I could talk about this game for longer than anyone would ever care to sit and listen. Transistor has many stand out features and its setting is no exception. Probably the most intriguing thing about Transistor's Cloudbank is that there is no way of know exactly what it is. This strange cyber world where the weather is controlled by computers and all the environments have the most fascinating color schemes is such a wonderful mystery, especially since you're introduced to it just as it has begun its downfall. It's such a shame that you're never allowed to explore the city in its full glory. Such a beautiful shame.

Bioshock

Both the original Bioshock and Infinite have incredibly fascinating settings. From an underwater city of people too smart for their own good to a floating city of holier than thou citizens following a less than sincere prophet. Each are presented in unique ways as well, with Rapture left for you to explore after it has fallen to its own selfishness and Columbia you get to see in its faux utopia state before and while it's plunged into chaos. People will have their preferences, but there's no doubt that each of these settings are intriguing in their own way.

Shadowrun

A futuristic world where magic has manifested within people and evolution has brought orcs and elves into a strangely familiar and yet alien setting? What's not to like! If you already liked cyber punk and fantasy settings before you found out about Shadowrun then you must have been intrigued by the idea of having them mashed together when you learned about this. The fusion of tech and guns with swords and magic is an idea that I've always found fascinating, (It's one of the reasons that I've always been so into Final Fantasy!) but no one mixes it together in quite the way that Shadowrun does.

Majora's Mask

The fascinating thing about the world of Termina is how it compares to what you expected it to be going into the game for the first time. Zelda games almost always take place in the land of Hyrule, and while that setting changes with each iteration no game quite manages to throw you for a loop like Majora's Mask. Termina is essentially a strange and twisted version of Hyrule. I don't mean that in the way that the Dark World or Lorule were mirrors of Hyrule; Termina comes off as more of a manipulation of someone's dreams.
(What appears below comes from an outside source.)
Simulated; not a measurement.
{"formula": "CuAl5Te8", "space_group": "P-42m", "property": "band gap under pressure", "method": {"name": "r²SCAN+rVV10, from cells of slightly less and more volume with the shape and atoms relaxed, at 0 K", "program": "dft", "known_error": "In our tests of r²SCAN on nine mostly stiff crystals without moments, the gap's dE/d ln V was on average 1.0 eV from the measured one and its dE/dP 7 meV per GPa, though a soft crystal's error per GPa can be many times that."}, "notes": ["The slopes leave out spin–orbit coupling, which can change them.", "The remaining notes are on the crystal's structure and ground state.", "r²SCAN+rVV10 puts Cu's and Ag's filled d levels too high, so such a compound's gap is typically 0.6 to 1.1 eV too narrow, and can close."], "caution": "Some of these results are doubtful; see the notes after them.", "values": {"gap_slope_with_pressure_meV_per_GPa": -42.3, "gap_slope_with_log_volume_eV": 1.63, "least_direct_gap_slope_with_log_volume_eV": null, "hydrostatic_bulk_modulus_GPa": 38.6}, "structure": {"cell": {"a": 5.917, "c": 12.037}, "sites": [["Cu", "1a", 0, 0, 0], ["Al", "1b", 0.5, 0.5, 0.5], ["Al", "4m", 0, 0.5, 0.2441], ["Te", "4n", 0.2338, 0.2338, 0.3831], ["Te", "4n", 0.2593, 0.2593, 0.8839]], "relaxed_in": "r²SCAN+rVV10", "starting_structure": "a calculated one, made by putting other elements into a structure from the Materials Project or the Crystallography Open Database and relaxing it with the learned potential PET-OMat"}, "ground_state": {"method": "r²SCAN+rVV10", "program": "dft", "energy_above_hull_meV_per_atom": 8, "band_gap_eV": 1.15, "band_gap_with_spin_orbit_eV": 1.14, "magnetic_order": "none"}, "notes_on_the_results": {"notes": ["With 2% less and more volume (steps of 0.02 in ln V), and the shape and atoms relaxed, the pressure changes by +0.81 and −0.74 GPa, which is a bulk modulus of 38.6 GPa. Each 1% of volume changes a by 0.32% and c by 0.37%.", "The r²SCAN+rVV10 gap changes by −32 meV when squeezed and by +33 meV when stretched, so dE/d ln V is 1.63 eV and dE/dP is −42.3 meV per GPa.", "The least direct gap changes by −40 meV when squeezed and by −10 meV when stretched. Those make no single slope. The squeezed side alone gives a dE/d ln V of 2.02 eV and the stretched side −0.50, and neither counts as a result.", "The remaining notes are on the crystal's structure and ground state.", "The crystal lies 8 meV per atom above another structure of this formula, one built by analogy with a form of CuIn₅Te₈, in space group C2."]}, "run_times": {"this_property": ["r²SCAN+rVV10 relaxation in a fixed cell, 5 runs (14 atoms, 100 k-points): from 10 s (1 step) to 40 s (5 steps) on 16 vCPUs (Intel Xeon), summing to 2.2 min.", "r²SCAN+rVV10 single point with band energies, 3 runs (14 atoms, 32 k-points, bands at 47 k-points): 14 to 21 s each on 16 vCPUs (Intel Xeon), summing to 53 s.", "Together these used 49 vCPU-minutes."]}}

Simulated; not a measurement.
{"property": "segregation of a dopant, solute or vacancy to a planar fault", "host": "SiC", "host_structure": "4H", "fault": "single Shockley stacking fault (3,1) on (0 0 0 1)", "guest": "B on a site of Si, at a charge of −1", "series": ["Guests on sites of Si at the single Shockley stacking fault (3,1) on (0 0 0 1) in 4H-SiC"], "definition": "A segregation energy is that of the cell with the guest at a site, less that with it at the reference, 14.2 Å from the fault's middle. A negative one means that the fault binds the guest. The fault's numbers are Zhdanov's, counted towards the Si face. The cell has a uniform background of opposite charge, and no free carriers. The record is for this charge alone, which needn't be the stable one. The fault is polar: in r²SCAN an electron's potential energy steps by −0.009 eV across it, as the height rises towards the cation face. So a negative guest lies 0.009 eV higher anywhere below the fault, until free carriers screen the step. Its energies are shifted to count from the crystal on the other side, with the repeated cell's own field taken out. Every method takes r²SCAN's step, so they agree more than they otherwise would. The step is uncertain by about 0.01 eV, and so even in its sign, and each energy by half as much from that. The perfect crystal has two unlike sites, and the reference is the lower, which is hexagonal. Far from the fault the cubic one lies 0.039 eV higher in r²SCAN, and that much of such a site's energy isn't the fault's doing.", "method": "r²SCAN in VASP 6.6.1, with plane waves and PAW, in a fixed periodic cell of 288 sites, in which the faults lie 30 Å apart and the guest 10.7 Å from its images. The learned potential PET-MAD, which knows no charge, relaxed 24 starts, with the guest or its neighbours pushed off each site. r²SCAN relaxed every atom, from each ideal site, shaken and without symmetry. It took the PAW files C, Si and B, and our own optimiser moved the atoms. Any Bader charges are critic2's, on VASP's grid, and any moments are within the PAW spheres. The plane waves had a cutoff of 500 eV, with Gaussian smearing of 0.01 eV, and energies are taken to zero width. The k-mesh was 2×2×1, shifted off Γ. Each final structure was run with and without spin, unless it had closed shells and a gap of over 0.4 eV, and the lower state kept. HSE06 and PBEsol repeated the main sites as single points on r²SCAN's structures, at 500 and 500 eV. The structures were scaled by 1.001 for PBEsol, which brings the pure host to that functional's own volume. HSE06 began from r²SCAN's spin, at the one k-point (¼, ¼, ¼) and with a coarser grid for the orbitals, and its energies add r²SCAN's change from those to its own mesh and grid. There is no spin–orbit coupling, and no vibration or temperature. Neighbours are listed out to 2.30 Å, or to 1.22 times the nearest one's distance if that is more. The clean fault's and the perfect crystal's values are from smaller cells, with their own meshes and cutoffs. VASP's warning BRMIX is harmless where it comes from starting a charged cell with neutral atoms' densities.", "known_errors": "No segregation energy has been checked against a measurement. Wider or longer cells moved ten guests' energies by 0.003 eV (3%) on average, and at most by 0.019. A search with about three times the starts, and harder shakes, changed one of 32 cases drawn at random by over 0.01 eV: an interstitial H, by 0.08. None of those guests had a lone pair. Any checks and tests that are quoted were made in another program, our DFT code, on like cells. On 33 cases in semiconductors, the two programs' segregation energies differed on average by 0.005 eV (2%) in r²SCAN and 0.004 (2%) in HSE06, and at most by 0.04 of 1.5 eV.", "segregation_energy_on_the_site_nearest_the_fault's_middle_eV": {"r2SCAN": -0.014, "HSE06": -0.012, "PBEsol": -0.01}, "agreement": "A method is within 0.01 of zero, so the sign is unsure. They span 0.004, or 33% of their mean size.", "lowest_site_near_the_fault": {"height_ang": 1.57, "segregation_energy_eV": {"r2SCAN": -0.053, "HSE06": -0.056, "PBEsol": -0.05}}, "sites": [{"height_ang": -0.95, "segregation_energy_eV": {"r2SCAN": -0.014, "HSE06": -0.012, "PBEsol": -0.01}, "r2SCAN": {"without_the_guest": {"stacking": "cubic", "neighbours_ang": "3 C at 1.883, 1 C at 1.888"}, "neighbours_ang": "3 C at 1.764, 1 C at 1.774", "move_off_the_site_ang": 0.0, "bader_charge_e": 1.8, "gap_on_a_mesh_that_misses_the_band_edges_eV": 2.63}}, {"height_ang": 1.57, "segregation_energy_eV": {"r2SCAN": -0.053, "HSE06": -0.056, "PBEsol": -0.05}, "r2SCAN": {"without_the_guest": {"stacking": "hexagonal", "neighbours_ang": "3 C at 1.884, 1 C at 1.893"}, "neighbours_ang": "3 C at 1.765, 1 C at 1.785", "move_off_the_site_ang": 0.0, "bader_charge_e": 1.8, "gap_on_a_mesh_that_misses_the_band_edges_eV": 2.6}}, {"height_ang": -3.47, "segregation_energy_eV": {"r2SCAN": 0.045}, "r2SCAN": {"without_the_guest": {"stacking": "cubic", "neighbours_ang": "3 C at 1.882, 1 C at 1.888"}, "neighbours_ang": "4 C at 1.764", "move_off_the_site_ang": 0.01, "bader_charge_e": 1.8, "gap_on_a_mesh_that_misses_the_band_edges_eV": 2.56}}, {"height_ang": 4.09, "segregation_energy_eV": {"r2SCAN": 0.002}, "r2SCAN": {"without_the_guest": {"stacking": "hexagonal", "neighbours_ang": "3 C at 1.884, 1 C at 1.893"}, "neighbours_ang": "3 C at 1.765, 1 C at 1.774", "move_off_the_site_ang": 0.01, "bader_charge_e": 1.8, "gap_on_a_mesh_that_misses_the_band_edges_eV": 2.48}}, {"height_ang": -13.54, "segregation_energy_eV": {"r2SCAN": 0.048}, "r2SCAN": {"without_the_guest": {"stacking": "cubic", "neighbours_ang": "3 C at 1.882, 1 C at 1.888"}, "neighbours_ang": "4 C at 1.764", "move_off_the_site_ang": 0.01, "bader_charge_e": 1.8, "gap_on_a_mesh_that_misses_the_band_edges_eV": 2.24}}, {"height_ang": 14.16, "role": "the reference", "stands_at_eV": 0.0, "r2SCAN": {"without_the_guest": {"stacking": "hexagonal", "neighbours_ang": "3 C at 1.885, 1 C at 1.894"}, "neighbours_ang": "3 C at 1.765, 1 C at 1.782", "move_off_the_site_ang": 0.0, "bader_charge_e": 1.8, "gap_on_a_mesh_that_misses_the_band_edges_eV": 2.24}}], "clean_fault_r2SCAN": {"energy_mJ_per_m2": 15.1, "expansion_along_the_normal_ang": 0.001, "volume_for_each_site_ang3": 10.32}, "perfect_crystal_r2SCAN": {"space_group": "P6_3mc (186)", "unstrained_cell_to_which_the_indices_refer": {"a_ang": 3.076, "b_ang": 3.076, "c_ang": 10.071, "alpha": 90.0, "beta": 90.0, "gamma": 120.0}, "bulk_modulus_at_fixed_shape_and_sites_GPa": 228, "unstrained_gap_on_its_own_denser_mesh_eV": 2.61}, "structures_r2SCAN": {"about": "The atoms are those nearest the guest, in Å from it, with z along the fault's normal.", "cell_ang": [[9.228, -5.328, 0.0], [0.0, 10.655, 0.0], [-1.538, -0.888, 30.214]], "at_a_height_of_-0.95_ang": ["B 0.000 0.000 0.000", "C -1.442 -0.833 -0.582", "C 1.442 -0.832 -0.582", "C 0.001 1.666 -0.582", "C 0.000 0.000 1.774", "Si -1.517 -0.875 -2.462", "Si 0.000 1.751 -2.461", "Si 1.516 -0.875 -2.462", "Si 1.510 0.871 2.475", "Si -1.510 0.872 2.475", "Si 0.000 -1.744 2.475", "Si 1.512 2.625 -0.003", "Si 3.029 -0.003 -0.003", "Si -1.517 -2.621 -0.003", "Si 1.518 -2.621 -0.003", "Si -3.029 -0.003 -0.003", "Si -1.511 2.625 -0.003"], "at_the_reference": ["B 0.000 0.000 0.000", "C 1.442 0.834 -0.585", "C -0.001 -1.665 -0.585", "C -1.443 0.833 -0.585", "C 0.000 0.000 1.782", "Si 1.516 0.876 -2.463", "Si -0.001 -1.751 -2.463", "Si -1.518 0.876 -2.463", "Si 1.509 0.872 2.474", "Si -0.001 -1.743 2.473", "Si -1.511 0.872 2.473", "Si 3.028 0.001 0.000", "Si 1.514 -2.623 0.000", "Si 1.514 2.623 0.000", "Si -1.515 -2.623 0.000", "Si -3.029 0.001 0.000", "Si -1.515 2.623 0.000"]}, "run_times": ["r²SCAN relaxation of the perfect crystal, in VASP (8 atoms): 614 s on 16 vCPUs (AMD EPYC).", "r²SCAN relaxation of a fault, with single points of it and of the perfect crystal, in VASP, 2 runs (24 to 40 atoms): 473 to 1,213 s each on 32 vCPUs (AMD EPYC).", "a search of a guest's sites and forms on the learned potential PET-MAD (288 atoms): 138 s on 16 vCPUs (Intel Xeon).", "r²SCAN runs of the wide cell without a guest, in VASP, 2 runs (288 atoms): 997 to 6,084 s each on 32 vCPUs (AMD EPYC).", "r²SCAN relaxation and single point of a guest at one site, in VASP, 6 runs (288 atoms): 3,401 to 5,178 s each on 32 vCPUs (AMD EPYC).", "HSE06 single points on r²SCAN's structures, in VASP, 3 runs (288 atoms): 2,422 to 3,199 s each on 32 vCPUs (AMD EPYC).", "PBEsol search for the perfect crystal's volume, in VASP (8 atoms): 41 s on 16 vCPUs (AMD EPYC).", "PBEsol single points on r²SCAN's structures, in VASP, 3 runs (288 atoms): 368 to 468 s each on 32 vCPUs (AMD EPYC)."]}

The people and locations are familiar to you and yet somehow feel worlds apart from how they should be. And let's not forget about the moon falling from the sky! “You've met with a terrible fate, haven't you?” This quote from the mask salesman is one that sticks with you through this game, because the whole experience can feel as strangely haunting as his words.

Dark Souls

The Souls game never lack for an interesting world for you to explore, but this entry was probably home to the best realized one. To say that Lordran is on it's last leg would be giving it too much credit. The haunting country side is barely hanging by a thread. A place once inhabited by Lords and their loyal subjects is left in ruin. A lord of light hidden away underground trying desperately to keep his kingdom whole, a once powerful witch and her daughters left to suffer from the results of their own pride, a dragon who betrayed his own kind gone mad from seeking what eluded him... Melancholy is something the world of Dark Souls is all too familiar with, and it makes for a fascinating place to explore.

 

There are so many amazing worlds that I've gotten to explore in the many years that I've been gaming. With enough time I could keep you here for ages listing off fantastic settings like those of Oddworld, Dishonored, Shadow of the Colossus, Remember Me, and so many more. But since I don't want to keep you here all day, how about helping fill in the blanks by telling me some of your favorite settings. You guys never fail to bring up great examples that I overlook, so don't let me down this time either! Oh, and thanks for reading.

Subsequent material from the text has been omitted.